The aim of the mini-symposium is to bring together the Julia community working on tools and packages for solving PDEs, both from the perspective of users and developers, highlighting current practices, issues, common interests, and future directions. Particular interest is given to bridging the gap between practitioners and package developers whose objective is to obtain increased portability, high performance, efficiency, and seamless composition. The packages and infrastructure presented will focus on typical applications, novel or efficient implementations of numerical algorithms, and introductory overviews of the discretization techniques employed.
Some of the discussed tools will include sparsity handling and automatic differentiation (AD) in the context of PDE models. The mini-symposium will contain an overview of the sparse solvers in Julia and their performance. Tools for mesh generation and visualization will also be discussion.
Another goal of the mini-symposium is to increase visibility of packages and development techniques in Julia for PDEs, in an attempt to pool development efforts and inform potential users.
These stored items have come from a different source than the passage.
DFT results

Crystal & Symmetry & Theory & Result \\
\hline
Cu$_{2}$MgAlSe$_{4}$ & I$\bar{4}$2m & r²SCAN & magnitude of the Mg quadrupole coupling constant 1.50 MHz; highest Mg NQR frequency 0.451 MHz; principal EFG component V$_{zz}$ at the Al site -0.40 ×10²¹ V/m²; aluminum electric field gradient (EFG) asymmetry parameter 0.00; magnitude of the Al quadrupole coupling constant 1.42 MHz; highest Al NQR frequency 0.427 MHz \\
Pd$_{3}$PtIn$_{2}$Te$_{6}$ & P$\bar{3}$m1 & r2SCAN+rVV10 & magnitude of the In quadrupole coupling constant 47.7 MHz; highest In NQR frequency 7.95 MHz; principal EFG component V$_{zz}$ at the Te site 6.52 ×10²¹ V/m²; tellurium electric field gradient (EFG) asymmetry parameter 0.99 \\
SrGeIrO$_{6}$ & P$\bar{3}$1c & r²SCAN & magnitude of the Ge quadrupole coupling constant 7.44 MHz; highest Ge NQR frequency 1.24 MHz; principal EFG component V$_{zz}$ at the O site 6.99 ×10²¹ V/m²; oxygen electric field gradient (EFG) asymmetry parameter 0.53; magnitude of the O quadrupole coupling constant 4.33 MHz; highest O NQR frequency 1.24 MHz \\
Hf$_{2}$Zn$_{2}$Ga & Cmmm & r²SCAN & magnitude of the Zn quadrupole coupling constant 9.61 MHz; highest Zn NQR frequency 2.55 MHz; principal EFG component V$_{zz}$ at the Ga site -6.06 ×10²¹ V/m²; gallium electric field gradient (EFG) asymmetry parameter 0.99; magnitude of the Ga quadrupole coupling constant 25.0 MHz; highest Ga NQR frequency 14.4 MHz \\
BaMg$_{2}$Ag & Cmcm & r²SCAN & magnitude of the Mg quadrupole coupling constant 4.52 MHz; highest Mg NQR frequency 1.26 MHz; principal EFG component V$_{zz}$ at the Ag site 11.1 ×10²¹ V/m²; silver electric field gradient (EFG) asymmetry parameter 0.47 \\
LaNiAl$_{6}$ & P4/mmm & r²SCAN & magnitude of the Ni quadrupole coupling constant 0.985 MHz; highest Ni NQR frequency 0.493 MHz \\
GdCoSi$_{2}$ & Cmcm & r²SCAN & magnitude of the Co quadrupole coupling constant 6.00 MHz; highest Co NQR frequency 1.27 MHz \\
Cs$_{3}$Nb$_{2}$OCl$_{10}$ & I4/mmm & r2SCAN+rVV10 & magnitude of the O quadrupole coupling constant 0.183 MHz; highest O NQR frequency 0.053 MHz \\
TiV$_{3}$S$_{8}$ & P6$_{3}$mc & r²SCAN & magnitude of the V quadrupole coupling constant 3.38 MHz; highest V NQR frequency 0.723 MHz \\
NbNiRu$_{2}$ & P4/mmm & r²SCAN & magnitude of the Ni quadrupole coupling constant 3.16 MHz; highest Ni NQR frequency 1.58 MHz; principal EFG component V$_{zz}$ at the Ru site -2.30 ×10²¹ V/m²; ruthenium electric field gradient (EFG) asymmetry parameter 1; magnitude of the Ru quadrupole coupling constant 25.5 MHz; highest Ru NQR frequency 6.76 MHz \\
BaCaN & R3m & r2SCAN+rVV10 & magnitude of the Ca quadrupole coupling constant 1.23 MHz; highest Ca NQR frequency 0.264 MHz; principal EFG component V$_{zz}$ at the N site 0.87 ×10²¹ V/m²; nitrogen electric field gradient (EFG) asymmetry parameter 0.00; magnitude of the N quadrupole coupling constant 0.429 MHz; highest N NQR frequency 0.322 MHz \\
Ba2NF & P-3m1 & r²SCAN & magnitude of the N quadrupole coupling constant 0.229 MHz; highest N NQR frequency 0.172 MHz; principal EFG component V$_{zz}$ at the F site -0.54 ×10²¹ V/m²; fluorine electric field gradient (EFG) asymmetry parameter 0.00 \\
La$_{8}$CoCu$_{2}$ & C2/m & r²SCAN & magnitude of the Cu quadrupole coupling constant 18.2 MHz; highest Cu NQR frequency 9.62 MHz \\
Na$_{3}$CrV$_{2}$Se$_{6}$ & C2/m & r²SCAN & magnitude of the V quadrupole coupling constant 6.96 MHz; highest V NQR frequency 1.36 MHz \\
Zr2Zn2GaAl & P-6m2 & r²SCAN & magnitude of the Ga quadrupole coupling constant 22.1 MHz; highest Ga NQR frequency 11.1 MHz; principal EFG component V$_{zz}$ at the Al site 1.86 ×10²¹ V/m²; aluminum electric field gradient (EFG) asymmetry parameter 0.00; magnitude of the Al quadrupole coupling constant 6.60 MHz; highest Al NQR frequency 1.98 MHz \\
PdPtAl & P6$_{3}$/mmc & r²SCAN & magnitude of the Al quadrupole coupling constant 9.42 MHz; highest Al NQR frequency 2.83 MHz \\
Sc$_{3}$ZrN$_{3}$ & I$\bar{4}$3m & r²SCAN & magnitude of the Zr quadrupole coupling constant 19.3 MHz; highest Zr NQR frequency 5.79 MHz; principal EFG component V$_{zz}$ at the N site -0.93 ×10²¹ V/m²; nitrogen electric field gradient (EFG) asymmetry parameter 0.23; magnitude of the N quadrupole coupling constant 0.458 MHz; highest N NQR frequency 0.370 MHz \\
LaInTeO$_{6}$ & P312 & r²SCAN & magnitude of the In quadrupole coupling constant 127 MHz; highest In NQR frequency 21.2 MHz; principal EFG component V$_{zz}$ at the Te site 1.87 ×10²¹ V/m²; tellurium electric field gradient (EFG) asymmetry parameter 0.00; principal EFG component V$_{zz}$ at the O site 10.2 ×10²¹ V/m²; oxygen electric field gradient (EFG) asymmetry parameter 0.62 \\
Na$_{2}$MgHf$_{2}$S$_{6}$ & C2/m & r²SCAN & magnitude of the Mg quadrupole coupling constant 2.16 MHz; highest Mg NQR frequency 0.648 MHz; principal EFG component V$_{zz}$ at the Hf site 1.00 ×10²¹ V/m²; hafnium electric field gradient (EFG) asymmetry parameter 0.11; magnitude of the Hf quadrupole coupling constant 81.6 MHz; highest Hf NQR frequency 17.5 MHz \\
GdURu$_{2}$ & P4/mmm & r²SCAN & magnitude of the Ru quadrupole coupling constant 10.0 MHz; highest Ru NQR frequency 3.00 MHz \\
C10H21NO7Zn & P-1 & r2SCAN+rVV10 & magnitude of the Zn quadrupole coupling constant 12.3 MHz; highest Zn NQR frequency 3.59 MHz \\
Ru$_{2}$MnAl & P4/mmm & r²SCAN & magnitude of the Mn quadrupole coupling constant 2.90 MHz; highest Mn NQR frequency 0.869 MHz; principal EFG component V$_{zz}$ at the Al site 0.34 ×10²¹ V/m²; aluminum electric field gradient (EFG) asymmetry parameter 0.00; magnitude of the Al quadrupole coupling constant 1.21 MHz; highest Al NQR frequency 0.362 MHz \\
BaSrPd2P2 & P-3m1 & r²SCAN & magnitude of the Sr quadrupole coupling constant 21.9 MHz; highest Sr NQR frequency 3.65 MHz; principal EFG component V$_{zz}$ at the P site -5.54 ×10²¹ V/m²; phosphorus electric field gradient (EFG) asymmetry parameter 0.00 \\
RbNa3Ga4Se6 & C2/m & r2SCAN+rVV10 & magnitude of the Ga quadrupole coupling constant 35.1 MHz; highest Ga NQR frequency 17.6 MHz \\
KLiPbS$_{2}$ & C2/m & r2SCAN+rVV10 & magnitude of the Li quadrupole coupling constant 0.053 MHz; highest Li NQR frequency 0.027 MHz; principal EFG component V$_{zz}$ at the Pb site -28.6 ×10²¹ V/m²; lead electric field gradient (EFG) asymmetry parameter 0.10 \\
C16H26Cl2CoN2O2 & P-1 & r2SCAN+rVV10 & magnitude of the Co quadrupole coupling constant 108 MHz; highest Co NQR frequency 22.9 MHz; principal EFG component V$_{zz}$ at the O site -15.9 ×10²¹ V/m²; oxygen electric field gradient (EFG) asymmetry parameter 0.78; magnitude of the O quadrupole coupling constant 9.85 MHz; highest O NQR frequency 2.70 MHz \\
CuAlHfS$_{4}$ & Imma & r²SCAN & magnitude of the Al quadrupole coupling constant 4.69 MHz; highest Al NQR frequency 1.38 MHz; principal EFG component V$_{zz}$ at the Hf site 5.02 ×10²¹ V/m²; hafnium electric field gradient (EFG) asymmetry parameter 0.14; magnitude of the Hf quadrupole coupling constant 409 MHz; highest Hf NQR frequency 87.5 MHz \\
PtAsS & P2$_{1}$3 & r²SCAN & magnitude of the S quadrupole coupling constant 7.80 MHz; highest S NQR frequency 3.90 MHz \\
Ca2Ir4ZnSi3 & P-4m2 & r²SCAN & magnitude of the Zn quadrupole coupling constant 1.88 MHz; highest Zn NQR frequency 0.563 MHz \\
Cs3AlBi2 & Ibam & r2SCAN+rVV10 & magnitude of the Bi quadrupole coupling constant 458 MHz; highest Bi NQR frequency 76.0 MHz \\
ordered Na$_{0.25}$Li$_{0.75}$NH$_{2}$ & I$\bar{4}$ & r²SCAN & magnitude of the N quadrupole coupling constant 3.75 MHz; highest N NQR frequency 3.57 MHz \\
MnCu$_{2}$Zn$_{8}$ & P$\bar{1}$ & r²SCAN & magnitude of the Cu quadrupole coupling constant 6.23 MHz; highest Cu NQR frequency 3.17 MHz \\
C14H20N2NaO2P (Cc) | r²SCAN+rVV10 | hole mass (along a) 4.2 m_e | hole mass (along b) 10 m_e
C2H8N2S2Zn2 (Pbca) | r²SCAN+rVV10 shifted to the HSE06 gap | onset of direct absorption at 1 per μm 4.53 eV | theoretical onset above band gap 0.03 eV | onset of direct absorption at 10 per μm 5.07 eV | direct absorption at 589 nm 0.00 per μm | efficiency of an ideal solar cell 0.5 μm thick by direct absorption 0.0 %
Mn5Si2 (P4_12_12) | DFT (r2SCAN) | volume 12.8 Å³ per atom; vs experiment: volume 12.35 Å³/atom (diffraction)
Mg3Ga7 (C2/m) | DFT (r2SCAN) | interband ε2 (3 eV) 7.9 | interband ε2 (5 eV) 1.8
Mo6PbSe8 (R-3) | DFT (r2SCAN) | field gradient Vzz (Pb) -18.3 ×10²¹ V/m² | field gradient's asymmetry (Pb) 0.00 | field gradient Vzz (Mo) -2.86 ×10²¹ V/m² | field gradient's asymmetry (Mo) 0.62 | quadrupole coupling size (Mo) 1.52 MHz | highest NQR line (Mo) 0.429 MHz
K5FrCl6 (C2/m) | r²SCAN+rVV10 | formation energy -2.26 eV per atom
CdRb2SbH (P2_1/m) | r²SCAN+rVV10 | electron density of states mass 0.51 m_e | effective density of conduction states at 300 K 9.2e+18 per cm³ | distance to the next conduction band 0.22 eV | hole mass 2.1 m_e | hole density of states mass 6.3 m_e | effective density of valence states at 300 K 3.9e+20 per cm³
C16H14CdO7 (P-1) | r²SCAN+rVV10 | mean Bader charge (Cd) 1.44 e | mean Bader charge (H) 0.16 e | mean Bader charge (C) 0.31 e | mean Bader charge (O) -1.24 e
MgZn17In (R3m) | DFT (r2SCAN) | interband ε2 (3 eV) 8.3 | interband ε2 (5 eV) 1.8
C12H12N2OS (P2_1) | hybrid DFT (HSE06) | theoretical band gap 4.03 eV
PuLiH2Cl8 (P-1) | r²SCAN+rVV10 | electron density of states mass 25 m_e | effective density of conduction states at 300 K 3.1e+21 per cm³ | distance to the next conduction band of its spin 0.24 eV | hole mass 9.1 m_e | hole density of states mass 10 m_e | effective density of valence states at 300 K 8.2e+20 per cm³
ZnMn2O4 (I41/a) | r²SCAN+U | energy above hull 19 meV/atom | density 5.30 g/cm³; vs experiment: ZnMn2O4 (hetaerolite, I41/amd): density 5.23 g/cm³ (calculated from X-ray cell)
FeCu2AsO6 (P1) | r²SCAN+U shifted to the HSE06 gap | onset of direct absorption at 1 per μm 2.84 eV | theoretical onset above band gap 0.12 eV | onset of direct absorption at 10 per μm 2.84 eV | direct absorption at 589 nm 0.00 per μm | efficiency of an ideal solar cell 0.5 μm thick by direct absorption 6.2 %
In5Te (Cmmm) | DFT (r2SCAN) | states at the Fermi level 0.36 per eV per atom
CuYTe2 (P2/m) | r²SCAN+rVV10 | mean Bader basin volume (Y) 16.2 Å³ | mean Bader basin volume (Cu) 15.8 Å³ | mean Bader basin volume (Te) 39.0 Å³
VNa2Cl6 (P2_1/c) | r²SCAN+U shifted to the HSE06 gap | refractive index at 589 nm (at 11° from a) 2.00 | refractive index at 589 nm (at 21° from c) 2.07 | refractive index at 589 nm (along b) 2.10
Li2InGaTe4 (I-4) | r²SCAN+rVV10 | electron mass (in the ab plane) 0.53 m_e | electron mass (along c) 0.89 m_e
Ca3Sr2 (Ibam) | DFT (r2SCAN) | plasma frequency 2.08 eV | rms Fermi velocity 3.47 ×10⁵ m/s | resistivity times mean free path 43.2 ×10⁻¹⁶ Ω m² | lowest plasma frequency 1.88 eV | highest plasma frequency 2.36 eV | resistivity times mean free path along best axis 35.3 ×10⁻¹⁶ Ω m²
Ba4AsPI2 (P2/m) | r²SCAN+rVV10 | electrons per atom (filled shells, Ba 5p) 6.0 | band centre from the valence band top (filled shells, Ba 5p) -12.84 eV | electrons per atom (filled shells, As 4s) 1.8 | band centre from the valence band top (filled shells, As 4s) -8.27 eV | electrons per atom (filled shells, As 4p) 5.0 | band centre from the valence band top (filled shells, As 4p) -0.32 eV
Ag3MgSc5 (P6_3/mcm) | DFT (r2SCAN) | states at the Fermi level 1.18 per eV per atom
MnSbO4 (Cmmm) | r²SCAN+U | hole mass (along b) 1.9 m_e | hole mass (along a) 6.1 m_e | hole mass (along c) 8.2 m_e
SnAl3Sc4 (Pmm2) | DFT (r2SCAN) | nearest neighbours (Al–Al) 2.60 Å | nearest neighbours (Al–Sn) 2.71 Å | nearest neighbours (Sc–Al) 2.90 Å | nearest neighbours (Sc–Sn) 2.94 Å
Cr2SeSCl2 (Pmm2) | hybrid DFT (HSE06) | theoretical band gap 1.36 eV
EuGeSbO6 (P312) | r²SCAN shifted to the HSE06 gap | onset of direct absorption at 1 per μm 3.38 eV | theoretical onset above band gap 0.06 eV | onset of direct absorption at 10 per μm 3.43 eV | direct absorption at 589 nm 0.00 per μm | efficiency of an ideal solar cell 0.5 μm thick by direct absorption 1.8 %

Thus, we reserve some time for an open panel session to discuss various packages, identify users' needs, and potential gaps in the infrastructure to bring the community forward as a whole.
We welcome contributions related to numerical methods and discretization techniques for a broader public, including finite difference, finite element, finite volume, spectral methods, and other techniques, such as model order reduction, machine learning, adjoint-based optimization.
Jürgen Fuhrmann, PhD, is deputy head of the Numerical Mathematics and Scientific Computing group at Weierstrass Institute for Applied Analysis and Stochastics, Berlin. His research topics include finite volume methods, numerical simulation in electrochemistry, semiconductors and other fields, and software design and development for partial differential equations. Since 2018, Julia is his main programming language. He regularly teaches Julia based courses on Advanced Topics from Scientific Computing at TU Berlin.
I am a PhD student at the Johannes Gutenberg University Mainz working at the Institute of Mathematics, under the supervision of Hendrik Ranocha. I am mainly interested in high-order methods, entropy stable/conservative schemes and applications towards atmospheric flows. My contributions to Julia are mostly in Trixi.jl, TrixiAtmo.jl and Ariadne.jl.
I am a Humboldt postdoctoral researcher under Professor Hendrik Ranocha in the Numerical Mathematics group at Johannes Gutenberg University, Mainz.
I work with the Julia packages Tenkai.jl and TrixiLW.jl.
Researcher in Computational Cardiology